Vinyl LP, Compact Disc (CD)
These frustrations are the subject of “Cede,” a glitchy one-minute-fifty-second long noise rock song where Cheng screams in both English and Taiwanese-Hokkien (her native language) about having a right to control who she is. And the message is being heard: Cheng says that people have asked about what the lyrics mean, which has given her an opportunity to explain her point of view. “I hadn’t planned that part,” she says. “But it is good for people to be like, ‘these English lyrics are really simple, but what is the rest of it about?’”
“They are in four character brackets,” Cheng explains. “The first one, the way it’s said and the context, basically it’s saying, ‘You don’t know who the fuck I am,’ or, ‘You don’t get to tell me who I am.’ Then, it mentions bullying and spreading propaganda, and then it goes on to say that my identity is my choice… Basically, it’s about self-determination and having a sense of control over who you are, rather than someone else dictating who you are and what your nationality is.”

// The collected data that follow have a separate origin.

ML-r²SCAN predicts that a neutral Ni vacancy (V_Ni) in Au₇Ni₃ in C2/m (Ni-rich growth conditions) has a defect formation enthalpy ΔHf of 0.24 eV.
ML-r2SCAN+rVV10 gives bilayer Ni2SbSe2 (remark: this method failed a lab check) a work of adhesion (Wad) of 0.492 J m⁻².
ML-r2SCAN with hybrid band edges gives the amorphous La₀.₇Nb₀.₃O₁.₈/gallium nitride interface (remark: a learned potential made the glass; this method failed a lab check) a conduction band offset ΔEc (positive if lower in GaN) of 1.59 eV.
ML-r2SCAN+rVV10 predicts that bcc tungsten(110) deposited on tetragonal MnPd(110) (remark: this method failed a lab check) has an ideal work of separation (W_sep) of 4.16 J m⁻².
ML-r2SCAN+rVV10 gives the (11-3) surface of C15H10Cl2O in P-1 a surface energy of 0.11 J m⁻².
ML-r²SCAN gives Ba₂LaMg₂Ge₂O₁₂Sb in Ibca an elastic shear modulus of 59 GPa.
ML-r2SCAN+rVV10 gives the (001) surface of Be₂SrAsP in I4mm a surface energy of 0.89 J m⁻².
ML-r2SCAN+rVV10 with HSE06 band edges predicts that the hexagonal zinc oxide (112̄0)/orthorhombic arsenic triselenide (100) heterojunction has a valence band offset ΔEv (positive if lower in As₂Se₃) of -1.14 eV.
ML-r²SCAN gives CoZn13 on InGaAs2(110) an interfacial energy of 0.70 J m⁻².
ML-HSE06 gives Na5BS4 in Pmmn an estimated E_gap of 3.74 eV.
ML-r2SCAN+U predicts that NbMnO₃ in Cm has a hole effective mass mh* of 2.99 m_e.
ML-r2SCAN+rVV10 gives lorandite (TlAsS₂) an elastic shear modulus of 9.8 GPa.
an ML model of a learned potential predicts that amorphous Ga₀.₁₁Ge₀.₁₆As₀.₃₉S₀.₃₄ has a volumetric mass density of 3.93 g/cc.
ML-r2SCAN+U gives FeGdRa₂O₆ in P6/mmm (evaluated at temperature T = 300 K) a phonon thermal conductivity of the isotopically pure crystal of 3.8 W/(m·K).
ML-r2SCAN+rVV10 gives amorphous Si₀.₁₆Sb₀.₁₄Se₀.₇ (remark: a learned potential made the glass) a volumetric mass density of 4.14 g/cc.
ML-RPBE predicts that the (201̄) surface of PdPtCe in C2/m has a CO adsorption energy (RPBE) of -0.90 eV.
ML-HSE06 predicts that AlNa₄Se₃ in C2/m has an estimated E_gap of 2.84 eV.
ML-r2SCAN with HSE06 band edges predicts that iridium ditelluride on a silicon(100) substrate, with segregated Er (remark: this method failed a lab check; 4f levels left out) has a barrier height ΦBn of 0.39 eV.
ML-r2SCAN+rVV10 with HSE06 band edges predicts that the kesterite CZTS(100)/tetragonal AlGaAs₂(001) [zincblende (100)] heterojunction has a valence band offset ΔEv (positive if lower in AlGaAs₂) of -0.63 eV.
ML-r²SCAN gives the (010) surface of La2CuSe in Cmcm an E_vac − EF of 2.67 eV.
ML-HSE06 predicts that Nd₄GeO₈ in Pnma has a formation energy from the elements of -3.13 eV/atom.
ML-r²SCAN predicts that Zn₃ZrCa₂ in Cmmm has a plasma energy of 3.35 eV.
ML-r²SCAN gives the (101̄) surface of Ga₂RaO₄ in P2₁ a NH₃ adsorption energy (r2SCAN) of -1.24 eV.
ML-r2SCAN+rVV10 gives C₁₂H₁₅Br₂IO₂S in Cc a me* of 6.6 m_e.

ML-r2SCAN gives Cs5SiAs3 in Pnma a largest gap in the phonon spectrum of 196 cm-1. ML-r2SCAN predicts that YRhSn intermetallic in P-62m, no. 189 has a largest gap in the phonon spectrum of 0 cm-1. ML-r2SCAN+rVV10 gives Li2TeBr6 in P-31m a largest gap in the phonon spectrum of 28 cm-1. ML-r2SCAN+U gives GdNbCr2Sn2O11 in Ima2, no. 46 a largest gap in the phonon spectrum of 13 cm-1. ML-r2SCAN+U gives Mn2GeO5 in Fddd a largest gap in the phonon spectrum of 88 cm-1. ML-r2SCAN predicts that Sr2YGaO5 (strontium yttrium gallium oxide) in Cmc21, no. 36 has a largest gap in the phonon spectrum of 14 cm-1. ML-r2SCAN predicts that Mn2InSb3Se8 in P-1, no. 2 has a largest gap in the phonon spectrum of 1 cm-1. ML-r2SCAN predicts that Ag3Ga2Ge3P6 in I-43m, no. 217 has a largest gap in the phonon spectrum of 31 cm-1. ML-r2SCAN predicts that RhCuSn intermetallic in P63mc, no. 186 has a largest gap in the phonon spectrum of 3 cm-1. ML-r2SCAN predicts that SnPtGeN6 in P-31c, no. 163 has a largest gap in the phonon spectrum of 149 cm-1. ML-r2SCAN+rVV10 gives CdGa4Sb4Se in Pmn21, no. 31 a largest gap in the phonon spectrum of 5 cm-1. ML-r2SCAN predicts that CaKP in P-62m has a largest gap in the phonon spectrum of 0 cm-1. ML-r2SCAN predicts that Na9SbS3 in Pm-3m, no. 221 has a largest gap in the phonon spectrum of 5 cm-1. ML-r2SCAN gives Hf3Al6Ru2SO21 in P-1, no. 2 a largest gap in the phonon spectrum of 36 cm-1. ML-r2SCAN gives KZn2(BO3)Br2 in R32, no. 155 a largest gap in the phonon spectrum of 309 cm-1. ML-r2SCAN gives Al6Ge5 (aluminum germanide) in R-3c, no. 167 a largest gap in the phonon spectrum of 9 cm-1. ML-r2SCAN+rVV10 gives SbSeBr in Pnma, no. 62 a largest gap in the phonon spectrum of 12 cm-1. ML-r2SCAN predicts that Ca6Y3Zr3CoO16 in Cmcm, no. 63 has a largest gap in the phonon spectrum of 17 cm-1. ML-r2SCAN gives spinel NiRh2S4 a largest gap in the phonon spectrum of 26 cm-1. ML-r2SCAN predicts that K3TlAsP in Fmmm, no. 69 has a largest gap in the phonon spectrum of 42 cm-1. ML-r2SCAN gives AcScIrO6 (actinium scandium iridium oxide) in P312, no. 149 a largest gap in the phonon spectrum of 57 cm-1. ML-r2SCAN+rVV10 gives Sr3O2S in P-3m1, no. 164 a largest gap in the phonon spectrum of 2 cm-1. ML-r2SCAN gives Zr3Mn2FeGe6B in P3m1 a largest gap in the phonon spectrum of 159 cm-1. ML-r2SCAN+U predicts that ScB4O6(OH)2Cl in Cc, no. 9 has a largest gap in the phonon spectrum of 2242 cm-1. ML-r2SCAN gives Ba2CaBiO6 (barium calcium bismuth oxide) in P21/c, no. 14 a largest gap in the phonon spectrum of 92 cm-1. ML-r2SCAN predicts that HfFe7CoGe in P3 has a largest gap in the phonon spectrum of 3 cm-1. ML-r2SCAN gives NiAl3 intermetallic in Pnma, no. 62 a largest gap in the phonon spectrum of 6 cm-1. ML-r2SCAN gives Th7Ag9As7SO11 in P4/nmm, no. 129 a largest gap in the phonon spectrum of 20 cm-1. ML-r2SCAN+U predicts that Y4Cu2O9 (yttrium copper oxide) in P-421c, no. 114 has a largest gap in the phonon spectrum of 9 cm-1. ML-r2SCAN gives Sc4Sb2Se3 in C2/m, no. 12 a largest gap in the phonon spectrum of 4 cm-1. ML-r2SCAN+U+rVV10 gives CsCrBr3 (cesium chromium bromide) in C2/c, no. 15 a largest gap in the phonon spectrum of 27 cm-1. ML-r2SCAN predicts that MoCo3 intermetallic in P63/mmc, no. 194 has a largest gap in the phonon spectrum of 0 cm-1.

This determination defines much of the band’s sophomore effort, which concentrates heavily on the negative aspects of identity politics. But the final song, “You Were Right,” has a more aspirational tone. “Sonically, it’s this big wall-of-sound cathartic piece right at the end,” Ruddell says.
“The thematic idea is that you try to listen to others, and that you try to be open to alternative viewpoints. It’s acknowledging that it’s a challenging process, but I think it needs to be congratulated when it’s achieved.” It’s something Ruddell hopes people take to heart and try to build upon. “Personally, I feel like there is light at the end of the tunnel,” he says.